Deirdre McQuillanprefers Fez to Marrakesh, and meets a Parisian doing up houses near the medina
Appearances can be deceptive in Fez. At first sight, the renowned l4th-century Moroccan city seems like a windowless maze of blonde sandstone walls, surrounded by dusty, crenellated ramparts. The late writer and Moroccan resident Paul Bowles argued that the symbol of the old imperial city was the blank wall.
Visitors quickly discover, however, that behind these high walls and along dark and narrow passageways, lie houses of extraordinary beauty and decoration, in keeping with the Arab ideal of outward modesty hiding inner loveliness. According to Unesco, the old walled city of Fez contains 12,000 classified houses, many of them now being restored or turned into guesthouses. It has been estimated that more than 120 are currently being renovated.

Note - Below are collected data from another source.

DFT results

formula; space group; case; measured; method; remark; result
orthorhombic BaBr2 (001); Pnma; 14.8 Å slab; -; DFT (r2SCAN); -; computed bandgap 5.02 eV
BaCd2P2; P-3m1; (10-11) surface, 6.9 Å film; -; PBE+D4; -; electron affinity (EA) 2.51 eV
brucite MgH2O2; -; 2D sheet, 2 monolayers; -; PBE+D3(BJ); -; conduction-band effective mass 0.79 mₑ
antifluorite Ir2P; -; tellurium substitutional on phosphorus, on 1 of 8 sublattice sites; -; RPBE; -; average DOS within approximately ±0.4 eV of the Fermi level 0.303 states/eV per atom
WMoS2Se2; P3m1; neutral sulfur-on-molybdenum antisite defect, 24-atom simulation cell, with respect to the elemental phases; -; optB86b-vdW; doubtful: it includes the strain energy of another functional's geometry; formation energy E_f 5.63 eV
MoP2 (010); Cmc2_1; 16.8 Å slab; -; DFT (r2SCAN); -; average DOS within approximately ±0.2 eV of the Fermi level 0.211 states/eV per atom
TiPtS4; P-3m1; neutral platinum vacancy, 24-atom host supercell; -; optB86b-vdW; -; average DOS within approximately ±0.4 eV of the Fermi level 0.395 states/eV per atom
Zr3NbN4; Cmmm; neutral zirconium vacancy (site 1 of 2), 32-atom simulation cell, with respect to the elemental phases; -; r2SCAN+rVV10; doubtful: it includes the strain energy of another functional's geometry; formation energy E_f 2.38 eV
pyrite-type MgTe2; Pa-3; -; -; hybrid DFT (HSE06); -; computed Eg (direct) 1.869 eV
HfTiSi4; F222; (110) surface, 4.3 Å film; -; DFT (r2SCAN); -; workfunction 3.61 eV
ZrVWC2 (11-20); R3m; 6.2 Å slab; -; DFT (r2SCAN); doubtful: it includes the strain energy of another functional's geometry; surface energy γ 2.96 J/m^2
RuPdZnPb (110); P4mm; 6.8 Å slab; -; rev-vdW-DF2; -; average DOS within approximately ±0.2 eV of the Fermi level 0.718 states/eV per atom
GaS; R-3m; sheet, 4 layers; GaS (P63/mmc): ionisation energy = 6.5 eV; PBE+D3(BJ); -; ionisation energy 5.70 eV
Hf2Sn2Se5S3; -; 2D sheet; -; DFT-PBE; doubtful; workfunction 6.36 eV
CdInAlO4; R3m; -; -; DFT-PBE; doubtful: it includes the strain energy of another functional's geometry; enthalpy of formation -1.86 eV atom⁻¹
ThGe2; Cmmm; (100) surface, 8.0 Å film; -; DFT-PBEsol; -; surface energy γ 1.24 J/m^2
In2Ga5P7; Imm2; neutral indium vacancy, 28-atom simulation cell, with respect to the elemental phases; -; PBEsol+D3(BJ); doubtful: it includes the strain energy of another functional's geometry; formation energy E_f 4.25 eV
ordered HfSe0.5Te1.5; P3m1; neutral tellurium vacancy (site 3 of 3), 24-atom host supercell; -; PBE+D3(BJ); -; average DOS within approximately ±0.4 eV of the Fermi level 0.336 states/eV per atom
HfW2CrN2; P4mm; -; -; DFT-PBEsol; -; average DOS within approximately ±0.2 eV of the Fermi level 0.348 states/eV per atom
SnPt2Se6; C2/m; 2D sheet, 1-layer; -; PBE+D3(BJ); -; cleavage energy Ecl 0.47 J/m^2
MoO3-II; P2_1/m; phosphorus substitutional on oxygen (site 2 of 3), on 1 of 24 sublattice sites; -; rVV10; -; ΔE_sub 4.73 eV
IrCo2; P-3m1; -; -; DFT (r2SCAN); -; net magnetization 1.51 μB per atom
LaYGeI2; P2/m; -; -; r2SCAN+rVV10; -; enthalpy of formation -1.63 eV atom⁻¹
CoFe; -; (110)-oriented slab, ≈8 Å thick, Fe → Ga substitution at the outermost Fe sites; -; DFT-PBE; -; "average DOS within approximately ±0.2 eV of the Fermi level 0.573 states/eV per atom; spin polarization near the Fermi level -13.20 %; maximum local spin moment 2.673 Bohr magnetons"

Property predators are pouncing, particularly the British. In the course of a few days in the city, I met an English couple from Provence who wanted to move from France to Fez; a London couple looking for a weekend pied-à-terre; and a French couple who had just bought a stunningly beautiful caliph's palace to convert into a boutique hotel.

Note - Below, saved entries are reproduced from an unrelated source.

Q: What does transition-state theory on r2SCAN+rVV10 give for the reaction Si-O + H2O → Si-OH + H-O of one molecule with one Si-O bond in amorphous Hf2Si2O5N2 (at one 1.62 Å bond picked for a low transition state and for a low product, with the attacked Si bonded to 3 O and 1 N, and the leaving O to 2 Si at an angle of 132° to the bond) (remark: not checked against measurements; a learned potential made the glass; other bonds change too; the search is unsure in glasses with a metal; includes the molecule's move from another atom, where it may react more easily; rough, as the saddle's unstable mode wasn't resolved; no tunnelling or back reaction)?
A: The log₁₀ of the elementary-step rate constant in s⁻¹ once the molecule has reached the bond, at 400 °C is 0.3 and the log₁₀ of the elementary-step rate constant in s⁻¹ once the molecule has reached the bond, at 900 °C is 5.7.

Q: What does r2SCAN+rVV10 + harmonic transition-state theory on rescaled rev-vdW-DF2 geometries and vibrations give for H diffusion toward the bulk at the Mo(110) surface (the most weakly bound atom of an adsorbed layer of 14.3 H atoms/nm² (8 per cell), with the others left on the surface, from its most stable site up to 2.15 Å deep to that 2.15 to 4.3 Å deep, no tunneling) (remark: not checked against measurements)?
A: The log₁₀[k(200 °C)/s⁻¹] is 8.5, the log₁₀[k(300 °C)/s⁻¹] is 9.3 and the log₁₀[k(400 °C)/s⁻¹] is 9.9.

Simulation summary

GaAlP2 in P3m1 / DFT (PBEsol) / mean atomic volume: 20.3 Å3/atom
CuAu-type NbIr / r2SCAN meta-GGA / E$_{f}$: -0.58 eV per atom
fcc titanium, -0.8% (111) biaxial strain / r2SCAN meta-GGA / calculated electronic band gap: 0.00 eV; vs experiment: unstrained Ti (hexagonal): band gap = 0 eV (a metal, no gap)
cubic ZrPtGe in F-43m, cubic / HSE06@PBE / calculated smallest valence-to-conduction band gap at the same k-point: 2.395 eV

Since it started its service earlier this year, Ryanair is bringing in 4,000 extra tourists a week to the city, travellers undeterred by the 6.30am flight from London Luton. Given that Marrakesh is now 90 per cent owned by foreigners, many are apprehensive about the accelerating pace of development.

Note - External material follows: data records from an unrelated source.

Computed values

formula, symmetry, case, functional, remark, result
KNaS, "Pnma, orthorhombic", nitrogen incorporated on the sulfur sublattice (N_S), r2SCAN with HSE06 band edges, -, unpaired electrons (charge +2) 1; unpaired electrons (charge +1) 2; unpaired electrons (charge 0) 1; unpaired electrons (charge -1) 0.00
beta-gallia, -, beryllium-beryllium pair (Be_Ga–Be_Ga), DFT-r2SCAN, the host may rearrange around Be_Ga–Be_Ga(+2); the host may rearrange around Be_Ga–Be_Ga(+1), transition level above valence band (+2/+1) -0.36 eV
Ca2MgSb2, "Cmc2_1, orthorhombic", "(010) slab, top layer Ca, then Sb, from the bulk band edges", DFT-HSE06, -, electron affinity 1.93 eV
Ca2NiZn, "R3m, rhombohedral", -, r2SCAN+rVV10, -, formation energy -0.16 eV/atom
SrTi(PO4)2, "C2/m, monoclinic", "(101) slab, top layer 2 O, then 2 O and P, from the bulk band edges", DFT-HSE06, -, electron affinity 4.41 eV
InAl2As3, "Cc, monoclinic", "(010) slab, top layer InAlAs2, then As, from the bulk band edges", r2SCAN+rVV10, -, electron affinity 3.73 eV
Nb3SBr7, "P3m1, trigonal", -, r2SCAN+rVV10, -, exfoliation energy 18.0 meV/Å²; exfoliation energy 72 meV/atom; layer step in vacuum level 0.92 eV; layer thickness between outermost nuclei 3.44 Å; layer strain when freed 0.0 %
BaZn2O3, "Immm, orthorhombic", "thulium incorporated on the barium sublattice (Tm_Ba), in the growth that favours it most", r2SCAN with HSE06 band edges, -, formation energy with Fermi level at valence band top (charge +1) -0.14 eV; formation energy with Fermi level at valence band top (charge 0) 3.00 eV; formation energy with Fermi level at valence band top (charge -1) 6.72 eV
Ti2Ni2GaSb, I-42d, "(001) surface, ending in Ti over GaSb, from the bulk band edges", DFT-r2SCAN, -, ionization potential 4.51 eV
MgZnTe2, "I-42d, tetragonal", "magnesium-site vacancy (V_Mg), in the growth that favours it most", r2SCAN+rVV10 with HSE06 band edges, further charges may be stable, formation energy with Fermi level at valence band top (charge +2) 1.50 eV; formation energy with Fermi level at valence band top (charge 0) 2.16 eV; formation energy with Fermi level at valence band top (charge -1) 2.48 eV; formation energy with Fermi level at valence band top (charge -2) 3.61 eV
lanthanum nickel manganese oxide, "P2_1/c, monoclinic", "(111) slab, top layer 2 O, then 2 O and O", r2SCAN+U, -, moment within spheres of topmost atoms (Ni) 1.62 μB; moment within spheres of topmost atoms (Mn) 2.61 μB
ZnAlAsSe, "R3m, rhombohedral", nickel incorporated on the zinc sublattice (Ni_Zn), r2SCAN with HSE06 band edges, -, transition level above valence band (0/-1) 1.44 eV; transition level below conduction band (0/-1) 0.98 eV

Why Fez? Until the 20th century, it was the largest and richest city in Morocco and although the seat of government is now in Rabat, it still remains the country's cultural and spiritual heart. It is also a great historic craft centre, the skills of its many artisans of wood, leather or clay the pride of Morocco. Fez medina, the largest in North Africa, is a seemingly inexhaustible labyrinth of twisting, narrow alleys - said to be over 10,000 in all - spread out over 900 acres where blacksmiths, weavers, metalworkers, tanners and potters ply their trade. Life is lived there much as it was several hundred years ago. Along the alleyways, men twist skeins of silk, carve leather or hammer brass; there's even somebody specialising in the restoration of old powder muskets.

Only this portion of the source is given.